You can also use props to spice things up. For a Maid of Honor speech I gave in the past, I made a gift bag of things the bride can’t live without and gave it to the groom after my speech. The bag only had a few items in it, but I pulled each one out and talked about the significance that item had to the bride. A good way to start or end a speech is to include a powerful love quote that gives the guests something to think about. Lastly, you could ask the audience a question to make your speech more interactive. You could do a “raise your hand if..” and finish the question with something funny about the couple. If you choose to end with a question make it something that will leave the audience cheering like “Who’s ready to celebrate this awesome couple?!” Whatever you choose to do remember to keep it short, sweet, and about the couple. Speak from your heart and the audience will love it.
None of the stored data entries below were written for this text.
# Neural-network predictions for possibly hypothetical materials

Q: What does ML-r2SCAN give for MgSc4Al16Ni (space group P4/mmm)?
A: The plasma energy is 4.5 eV.

Q: What does ML-HSE06 give for ordered Cs0.5Rb0.5Te (space group Fddd)?
A: The predicted band gap is 1.6 eV.

Q: What does ML-r2SCAN give for DyFe6Sn6 (space group Cmcm)?
A: The electrical resistivity at 300 K is 83 micro-ohm cm.

Q: What does ML-PBEsol give for SmFe3Al9 (space group Cmcm)?
A: The electrical resistivity at 300 K is 56 micro-ohm cm.

Task: estimate the ML-HSE06 + SOC result for the InSb–Al0.6875Ga0.3125As0.75Sb0.25 heterointerface, strained to GaAs (001) (remark: this method failed a lab check).
Answer: conduction band lineup (Al0.6875Ga0.3125As0.75Sb0.25 measured from InSb) 0.6 eV

Q: What does ML-r2SCAN give for amorphous Ta85Ca15 oxide (remark: a learned potential made the glass)?
A: The static dielectric constant is 18.

Q: What does ML-r2SCAN give for K2Mn3Al15GePt2 (space group Immm)?
A: The elastic shear modulus is 37 GPa.

Task: estimate the ML-r²SCAN+U result for ZnMn2(PO4)2F2 (space group P-1).
Answer: effective mass (holes) 6 m_e

Q: What does ML-r2SCAN give for HfMgTaAlGe (space group P1)?
A: The elastic shear modulus is 77 GPa.

Task: estimate the ML-r2SCAN result for K5AlSiS2 (space group P-6).
Answer: predicted band gap 0.3 eV

Task: estimate the ML-r²SCAN+rVV10 with HSE06 band edges result for Mg (0001) deposited on Al2TiO5 (011) (remark: this method failed a lab check).
Answer: Schottky barrier to the conduction band 0.4 eV

Q: What does ML-r2SCAN give for Ta12Zn3Cu4Mo4 (space group P4mm)?
A: The bulk modulus B0 is 193 GPa.

Q: What does ML-HSE06 + SOC give for the In0.25Ga0.75As0.4375P0.5625–AlGaAs (Al fraction 0.1875) heterointerface, strained to GaAs (001) (remark: this method failed a lab check)?
A: The conduction band lineup (Al0.1875Ga0.8125As measured from In0.25Ga0.75As0.4375P0.5625) is 0.0 eV.

Task: estimate the ML-r²SCAN+rVV10 result for TlSbAsO6 (space group P312).
Answer: elastic shear modulus 45 GPa

Q: What does ML-r²SCAN+rVV10 give for non-crystalline Si23.9Ba13.7Sr1.6O56.6N4.3 (remark: a learned potential made the glass)?
A: The volumetric mass density is 3.9 g/cm3.

Task: estimate the ML-RPBE result for the (105) surface of La2MnGa10 (space group I4/mmm).
Answer: RPBE Ead(CO) -0.7 eV

Task: estimate the ML-r²SCAN+rVV10 result for TeOs2 in bilayer form (remark: this method failed a lab check).
Answer: interlayer separation energy 0.45 J/m²

Q: What does ML-r²SCAN+rVV10 with HSE06 band edges give for the Cs2ZrCl6 (110)/Si (100) interface?
A: The valence band lineup (Cs2ZrCl6 measured from Si) is -3.6 eV.

Task: estimate the ML-r²SCAN+rVV10 with HSE06 band edges result for a Ni_Mg center in ordered Mg0.75Hg0.25Se (space group P-43m) (optimal growth conditions for forming the defect) (remark: further charges may be stable).
Answer: formation energy ΔEf with the Fermi level at the center of the bandgap 0.7 eV

Q: What does ML-r2SCAN give for NiNbAl2 (space group I4/mmm)?
A: The bulk modulus B0 is 160 GPa.

Task: estimate the ML-r2SCAN result for HfZr2Ni2AuPd3 (space group Amm2).
Answer: predicted band gap 0.0 eV

Q: What does ML-r2SCAN give for VZnC(001) surface (space group C2/m)?
A: The electron work function is 4.2 eV.

Q: What does ML-r2SCAN give for a V_N× center in ZnSn17N18 (space group P4/mmm) (nitrogen-rich environment)?
A: The formation enthalpy is -0.3 eV.

Task: estimate the ML-r2SCAN result for TlBa2(OH)7 (space group C2/c).
Answer: εs 11

Task: estimate the ML-r2SCAN result for BaAu2GeS4 (space group Pban) (T/K = 300).
Answer: κL (isotopically pure) 1.2 W/m-K

Task: estimate the ML-HSE06 + SOC result for the In0.1875Al0.6875Ga0.125P–InGaP (In fraction 0.9375) heterointerface, strained to GaAs0.75P0.25 (110) (remark: this method failed a lab check).
Answer: conduction band lineup (In0.9375Ga0.0625P measured from In0.1875Al0.6875Ga0.125P) -0.2 eV

Q: What does ML-r2SCAN give for Ca5Au2 on β-Ga2O3(100)?
A: The interfacial energy γ is -3.7 J/m².

Q: What does ML-r²SCAN+rVV10 with HSE06 band edges give for Y3Ge4 (001) deposited on ZnP2 (001) (remark: this method failed a lab check)?
A: The Schottky barrier to the conduction band is 0.8 eV.

Task: estimate the ML-r2SCAN result for Fe3Zn2Al (space group P-3m1).
Answer: plasma energy 4.7 eV

Task: estimate the ML-r2SCAN result for Ba4Y2ZrTiO12 (space group Pc).
Answer: mean linear CTE at 300 K 9 10⁻⁶/K

Task: estimate the ML-HSE06 + SOC result for the In0.4375Ga0.5625As0.6875Sb0.3125–In0.5Ga0.5As0.5Sb0.5 heterointerface, strained to InP (110) (remark: this method failed a lab check).
Answer: conduction band lineup (In0.5Ga0.5As0.5Sb0.5 measured from In0.4375Ga0.5625As0.6875Sb0.3125) 0.2 eV

Q: What does ML-r2SCAN give for ScAlSe3 (space group Cc)?
A: The direction-averaged phonon thermal conductivity of the isotopically pure crystal at 300 K from the Boltzmann transport equation with r2SCAN is 2.7 W/m-K.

8.   Specific responsibilities on the big day

These are a few responsibilities you have on the wedding day that is often forgotten about. You should hold the groom’s ring, make sure the bride gets a chance to eat and make sure people arrive on time and know where to go. Try to make this day go as smoothly as possible for the bride. Don’t let people bombard her with questions; you should know the answers and can talk to everyone for her.

9.   Dress/Undress the Bride

Before the wedding: You are responsible for helping her into her dress and zipping, buttoning, or tying it up. Happy Cry with her and remind her the best of her life is ahead.

During the ceremony: You are responsible for laying out the train so it’s not wrinkled, holding her bouquet when needed, and making sure the dress doesn’t drag in any dirt. Enjoy the ceremony and watch your best friend marry hers.

During the reception: You are responsible for bustling the dress and if need be holding it up in the bathroom. Some dresses may be bigger than others. Laugh when it’s awkward. You love her, right?

After the reception: If your bride has a getaway dress, you are responsible for helping her out of her dress because most grooms do not have the patience for 1000 buttons down the back. You also need to keep her dress safe and get it to where it needs to be while the bride is on her honeymoon.

10.   Be a friend

After all, that’s why she asked you! Don’t forget to be a good friend and help make her special day everything she’s ever wanted it to be. This should be fun and hopefully, make your friendship stronger! Just remember this is her day, not yours. Do not make it about yourself. Do your best to be there for your friend because this is a time when it is supposed to be all about her.

Now go out there and rock that Maid of Honor role!